TASK OBJECTIVE:
Please check these three statements against the text on creativity and strategic uncertainty below, answering yes or no for each and quoting the words that decide it. (a) The survey found that creativity mattered more than integrity. (b) Most global CEOs believe their enterprises are adequately prepared to handle a VUCA environment. (c) The efficiency of divergent thinking concerns how many ideas can be produced in a given time.

═════ SELECTED PASSAGE ═════

IBM’s New York Stock Exchange survey of more than 1,500 CEO’s from 60 countries and 33 industries reported that creativity mattered more than rigour, management discipline, integrity or even vision to successfully navigate an increasing complex world. Moreover, less than 50% of global CEOs believe their enterprises are adequately prepared to handle a Volatile, Uncertain, Complex and Ambiguous (VUCA) environment. So, how exactly do CEO’s encourage great ideas, which turn into profitable and sustainable innovations in a VUCA world? This is a subject I explore in a new book for Bloomsbury entitled “Leading Innovation, Creativity and Enterprise” which looks at how you nurture what I call “Brain Based Enterprises” (BBEs).
Ambiguity and improvisation
One of the capabilities that separate great leaders from good ones is the ability to tolerate or even relish an uncertain world. Strategic uncertainty for can be envisioned as being principally about questions of direction / ends, the journey / means or both ends and means, which we term a “wicked problem”:
Responses to strategic uncertainty include:
- Creating a shared vision when there is uncertainly in terms of the destination of travel (the ends). Leaders employ participative strategies and tools such as visioning, scenario planning, open space technology and so on, to help others focus on the destination and align passions with a common purpose.
- Using systematic divergent and convergent thinking to develop ingenious solutions for problems and opportunities where the destination is known and shared but where innovative ideas are needed to break through to a sustainable answer (the means). This is the realm of strategies and tools for systematic divergent and convergent thinking or what I call “better brainstorming”. A better brainstorming tool improves the effectiveness of divergent thinking (in terms of the fit and sustainability of ideas) and the efficiency of divergent thinking (how many ideas can be produced in a given time). We explore a range of such tools in Leading Innovation, Creativity and Enterprise.

═════ DATASET EXCERPTS ═════

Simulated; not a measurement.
{"formula": "HfPd6Cu5", "space_group": "Cmmm", "property": "Bader charges", "method": {"name": "r²SCAN, with Bader's analysis of the density", "program": "our DFT code", "known_error": "In our tests on over 100 crystals, our DFT code's and VASP's mean charges of an element differed by 0.01 e in the median, and by about 0.3 e at most, in perchlorates, where our DFT code's match a calculation with all the electrons."}, "notes": ["Sites are numbered by element in the order of the structure's list, and are given only where an element's atoms differ by 0.05 e or more.", "A Bader charge is not an oxidation state: in a salt it's usually smaller, and in an alloy it also counts how the atoms share the space.", "Our own script averages the atoms' charges, and gives any maximum of the density on a bond between two like atoms of a non-metal or metalloid to those atoms.", "Electrons between the atoms, as in an electride, count as an atom's unless the density has a maximum there.", "The values leave out spin–orbit coupling."], "structure": {"cell": {"a": 4.036, "b": 12.025, "c": 6.884}, "sites": [["Hf", "2a", 0, 0, 0], ["Pd", "4l", 0, 0.5, 0.2568], ["Pd", "8n", 0, 0.1684, 0.2562], ["Cu", "2d", 0, 0, 0.5], ["Cu", "4i", 0, 0.3288, 0], ["Cu", "4j", 0, 0.3357, 0.5]], "relaxed_in": "r²SCAN", "starting_structure": "a calculated one from the Alexandria database"}, "values": {"mean_charges_e": {"Hf": 1.83, "Pd": -0.44, "Cu": 0.17}, "charges_of_unlike_sites_e": {"Pd1": -0.52, "Pd2": -0.41, "Cu1": 0.21, "Cu2": 0.1, "Cu3": 0.21}, "mean_basin_volumes_Å3": {"Hf": 12.0, "Pd": 16.3, "Cu": 11.5}}, "ground_state": {"method": "r²SCAN", "program": "our DFT code", "energy_above_hull_meV_per_atom": 30, "magnetic_order": "none"}, "run_times": {"this_property": ["Our DFT code, r²SCAN single point with Bader charges (12 atoms, 480 k-points): 2.3 min on 4 vCPUs (Intel Xeon)."]}}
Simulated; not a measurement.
{"formula": "Ni4Be3Si", "space_group": "R-3m", "property": "Bader charges", "method": {"name": "r²SCAN, with Bader's analysis of the density", "program": "our DFT code", "known_error": "In our tests on over 100 crystals, our DFT code's and VASP's mean charges of an element differed by 0.01 e in the median, and by about 0.3 e at most, in perchlorates, where our DFT code's match a calculation with all the electrons."}, "notes": ["Sites are numbered by element in the order of the structure's list, and are given only where an element's atoms differ by 0.05 e or more.", "A Bader charge is not an oxidation state: in a salt it's usually smaller, and in an alloy it also counts how the atoms share the space.", "Our own script averages the atoms' charges, and gives any maximum of the density on a bond between two like atoms of a non-metal or metalloid to those atoms.", "Electrons between the atoms, as in an electride, count as an atom's unless the density has a maximum there."], "values": {"mean_charges_e": {"Ni": -1.24, "Be": 1.55, "Si": 0.32}, "charges_of_unlike_sites_e": {"Ni1": -1.1, "Ni2": -1.38}, "mean_basin_volumes_Å3": {"Ni": 14.3, "Be": 2.1, "Si": 10.7}}, "structure": {"cell": {"a": 3.744, "c": 18.34}, "sites": [["Ni", "6c", 0, 0, 0.1228], ["Ni", "6c", 0, 0, 0.3738], ["Be", "3a", 0, 0, 0], ["Be", "6c", 0, 0, 0.2516], ["Si", "3b", 0, 0, 0.5]], "relaxed_in": "r²SCAN", "starting_structure": "a calculated one from the Alexandria database"}, "ground_state": {"method": "r²SCAN", "program": "our DFT code", "energy_above_hull_meV_per_atom": 8, "magnetic_order": "none"}, "run_times": {"this_property": ["Our DFT code, r²SCAN single point with Bader charges (8 atoms, 1,323 k-points): 46 s on 4 vCPUs (Intel Xeon)."]}}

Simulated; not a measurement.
{"formula": "ZrPd", "space_group": "Pm-3m", "property": "surface energy and work function", "of": {"face": "(1 1 1)", "termination": "half a plane of Zr, with Pd at 0.96 Å beneath it as cut"}, "method": {"name": "r²SCAN on a slab", "program": "dft", "known_error": "In our r²SCAN tests, work functions were 0.2 eV too low on average and up to 0.7 (37 faces of 16 crystals), and five elements' mean surface energies within 21% of measurement; compounds' are untested."}, "notes": ["The surface stress is rough: in our test on one face of a metal, it went from 0.8 to 1.9 N/m with the mesh and the thickness.", "The cut leaves half of one plane on each side, and a face that ends in a whole plane can have very different values.", "The cut breaks 31.1 Zr–Pd (2.89 Å), 15.5 Pd–Pd (3.34 Å) and 15.5 Zr–Zr (3.34 Å) bonds per nm², for the two new faces together.", "The slab is bare and stoichiometric. A learned potential (PET-OMat) chose its cut and starting positions, from which r²SCAN relaxed it, with its middle held. A reconstruction may have been missed, and no other thickness was tried.", "The remaining notes are on the crystal's structure and ground state.", "A real form can lie above another if it is made at high pressure or temperature. DFT can also misrank two forms, as r²SCAN puts rutile above anatase, and hcp Co above bcc."], "values": {"surface_energy_J_per_m2": 1.66, "work_function_eV": 3.21, "tensile_surface_stress_averaged_over_directions_N_per_m": 1.1, "outer_atoms_move_out_from_slab_middle_A": {"Zr": -0.21}}, "structure": {"cell": {"a": 3.338}, "sites": [["Zr", "1a", 0, 0, 0], ["Pd", "1b", 0.5, 0.5, 0.5]], "relaxed_in": "r²SCAN", "starting_structure": "a calculated one from the Materials Project", "slab": {"atoms": 32, "thickness_A": 15.4, "surface_cell": {"a": 4.72, "b": 8.18, "gamma": 90.0}}}, "ground_state": {"method": "r²SCAN", "program": "dft", "energy_above_hull_meV_per_atom": 103, "magnetic_order": "none"}, "notes_on_the_results": {"notes": ["Another cut of this face gives 1.6 J/m², as the mean of its two sides.", "The remaining notes are on the crystal's structure and ground state.", "The crystal lies 103 meV per atom above another structure of this formula, one from the Materials Project in space group Cmcm."]}, "run_times": {"this_property": ["The learned potential PET-OMat, first guess at the structure, which DFT may not use (2 atoms): 11 s on 4 vCPUs (AMD EPYC).", "The learned potential PET-OMat, screening and relaxations of candidate slabs, 3 runs (at most 112 atoms): from 24 s (1 face) to 88 s (7 faces) on 16 vCPUs (AMD EPYC), summing to 2.4 min.", "r²SCAN relaxation in a fixed cell, 2 runs (cell with vacuum): 60 s (14 atoms, 88 k-points, 5 steps) and 94 s (16 atoms, 64 k-points, 6 steps) on 4 vCPUs (Intel Xeon).", "r²SCAN single point, 4 runs: from 12 s (2 atoms, 4,896 k-points) to 69 s (14 atoms, 204 k-points, cell with vacuum) on 4 vCPUs, summing to 2.4 min.", "r²SCAN relaxation in a fixed cell, 3 runs (cell with vacuum): from 14 s (10 atoms, 121 k-points, 6 steps) to 46 s (32 atoms, 40 k-points, 5 steps) on 16 vCPUs (AMD EPYC), summing to 80 s.", "r²SCAN single point, 4 runs: from 11 s (2 atoms, 5,780 k-points) to 52 s (4 atoms, 2,856 k-points) on 4 vCPUs (AMD EPYC), summing to 1.8 min.", "r²SCAN single point, 2 runs (cell with vacuum): 19 s (20 atoms, 144 k-points) and 51 s (32 atoms, 84 k-points) on 16 vCPUs (AMD EPYC).", "Together these used 1.8 vCPU-hours.", "These runs were for 5 cuts of its faces together."]}}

═════

RESULT OF THE EXERCISE:
(a) Yes: "creativity mattered more than rigour, management discipline, integrity or even vision"
(b) No: "less than 50% of global CEOs believe their enterprises are adequately prepared"
(c) Yes: "the efficiency of divergent thinking (how many ideas can be produced in a given time)"